• **DESCRIPTION OF THE TASK**
Using the extract on the swimming pool visual indicator, answer these three questions.
1. How many visual indicators does the swimming pacing system 100 include in the embodiment illustrated in FIG. 1?
2. Which pool edge is the visual indicator 200 illustratively located substantially proximal to?
3. Between which two positions is the latch 210 operable?

It will be appreciated that attaching the visual indicator 200 to the pool line 56 allows the visual indicator to be at or near a surface of the water and therefore at or near a level of the swimmer's head, which can increase the visibility of the visual indicator 200 by the swimmer during swimming. As such, it is noted that the amount of effort required for the swimmer to observe the visual indicator and assess the provided information (e.g., predetermined/chosen pattern, color(s), intensity, etc.) is reduced. However, it is appreciated that the attachment portion can be configured to attach the visual indicator to any other suitable structure of the pool, such as the pool floor or along the pool wall, for example.

In another embodiment, the attachment portion 206 can instead include a hook member extending away from the indicator housing 202 and which is sized and shaped to engage one of the pool lines 56. In yet another embodiment, instead of engaging the pool line 56, the attachment portion 206 can be configured to engage another structure of the swimming pool 50 such as one of the pool edges 52, 54 or any other feature(s) defined on the pool edges, pool walls and/or pool floor and on which a hook member may latch on.

In the embodiment illustrated in FIG. 1, the swimming pacing system 100 includes a single visual indicator 200 which is connected to one of the pool lines 56 to engage and provide information to the adjacent pool lanes 58. Therefore, it is noted that multiple swimmers, using either the same pool lane 58 and/or adjacent pool lanes 58, can use the same visual indicator during training. The visual indicator 200 is illustratively located substantially proximal to the first pool edge 52, although it can be positioned at any other suitable position along the pool line 56, along any one of the pool edges 52, 54, or at any other suitable location.

In some embodiments, the indicator housing 202 includes a latch 210 operable between an open position, where the pool line 56 can be inserted in the central opening 208, and a closed position, where the pool line 56 is held in the central opening 208 and is prevented from being removed from the indicator housing 202. The latch 210 can have any suitable configuration. Alternatively, the housing 202 may not include a latch, and can include two halves which are hingeably engaged with each other and openable to engage the pool line 56, or any other suitable mechanism to allow the pool line 56 to be inserted in the central opening 208.

• **EXTRACTED ENTRIES**
Estimates from a network trained on simulations

With ML-HSE06 hybrid DFT, we obtain for amorphous Al48La35Si17 oxide (remark: a learned potential made the glass) a predicted gap with tail states of 5.42 eV.
With ML-HSE06 hybrid DFT, we obtain for amorphous Si62Y26La12 oxynitride with 36% N (remark: a learned potential made the glass) a predicted gap with tail states of 4.40 eV.
Calculations on 87GeO2–13Al2O3 glass (mol%) with ML-r2SCAN meta-GGA (remark: a learned potential made the glass) yield a predicted gap with tail states of 3.63 eV.
With ML-HSE06 hybrid DFT, we obtain for Ge21Ga11Si7S61 glass (remark: a learned potential made the glass) a predicted gap without tail states of 2.83 eV.
With ML-HSE06 hybrid DFT, we obtain for amorphous La50Si43Ta7 oxynitride with 28% N (remark: a learned potential made the glass) a predicted gap with tail states of 4.13 eV.
Calculations on 27.2Sc2O3–52.9SiO2–19.9Y2O3 glass (mol%) with ML-r2SCAN meta-GGA (remark: a learned potential made the glass) yield a predicted gap with tail states of 4.38 eV.
With ML-r2SCAN meta-GGA, we obtain for Si0.51Ta0.49O1.291N0.636 glass (remark: a learned potential made the glass) a predicted gap with tail states of 2.45 eV.
Calculations on 89SiO2–11GeO2 glass (mol%) with ML-HSE06 hybrid DFT (remark: a learned potential made the glass) yield a predicted gap with tail states of 6.14 eV.
Calculations on amorphous Ga76Lu24 oxide with ML-r2SCAN meta-GGA (remark: a learned potential made the glass) yield a predicted gap with tail states of 3.35 eV.
Calculations on 96SiO2–4SrO glass (mol%) with ML-HSE06 hybrid DFT (remark: a learned potential made the glass) yield a predicted gap with tail states of 5.88 eV.
Calculations on As33S67 glass with ML-HSE06 hybrid DFT (remark: a learned potential made the glass) yield a predicted gap without tail states of 2.77 eV.
With ML-r²SCAN+D3, we obtain for Si35S51Ga14 glass (remark: a learned potential made the glass) a predicted gap without tail states of 2.17 eV.
Calculations on Sb31Si19S50 glass with ML-r²SCAN+D3 (remark: a learned potential made the glass) yield a predicted gap without tail states of 1.77 eV.
Calculations on Si28S72 glass with ML-HSE06 hybrid DFT (remark: a learned potential made the glass) yield a predicted gap without tail states of 3.84 eV.
With ML-HSE06 hybrid DFT, we obtain for 38.9Al2O3–47.2MgO–13.9SiO2 glass (mol%) (remark: a learned potential made the glass) a predicted gap with tail states of 4.98 eV.
With ML-HSE06 hybrid DFT, we obtain for As24S14Te48Se14 glass (remark: a learned potential made the glass) a predicted gap without tail states of 1.53 eV.
Calculations on Si0.5Al0.5O1.006N0.496 glass with ML-HSE06 hybrid DFT (remark: a learned potential made the glass) yield a predicted gap with tail states of 4.43 eV.
Calculations on 73La2O3–22Ga2O3–5Y2O3 glass (mol%) with ML-HSE06 hybrid DFT (remark: a learned potential made the glass) yield a predicted gap with tail states of 4.72 eV.
With ML-HSE06 hybrid DFT, we obtain for Si9S91 glass (remark: a learned potential made the glass) a predicted gap without tail states of 3.41 eV.
With ML-r2SCAN meta-GGA, we obtain for Si0.76Al0.21Ti0.03O1.378N0.345 glass (remark: a learned potential made the glass) a predicted gap with tail states of 2.76 eV.
Calculations on Si0.65Ta0.35O1.582N0.395 glass with ML-HSE06 hybrid DFT (remark: a learned potential made the glass) yield a predicted gap with tail states of 3.58 eV.
Calculations on 93SiO2–7Sc2O3 glass (mol%) with ML-r2SCAN meta-GGA (remark: a learned potential made the glass) yield a predicted gap with tail states of 4.69 eV.
Calculations on 79.6SiO2–18.4MgO–2La2O3 glass (mol%) with ML-HSE06 hybrid DFT (remark: a learned potential made the glass) yield a predicted gap with tail states of 5.66 eV.
With ML-HSE06 hybrid DFT, we obtain for As13Se87 glass (remark: a learned potential made the glass) a predicted gap without tail states of 2.17 eV.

• **COMPLETED TASK**
1. A single visual indicator 200.
2. The first pool edge 52.
3. An open position and a closed position.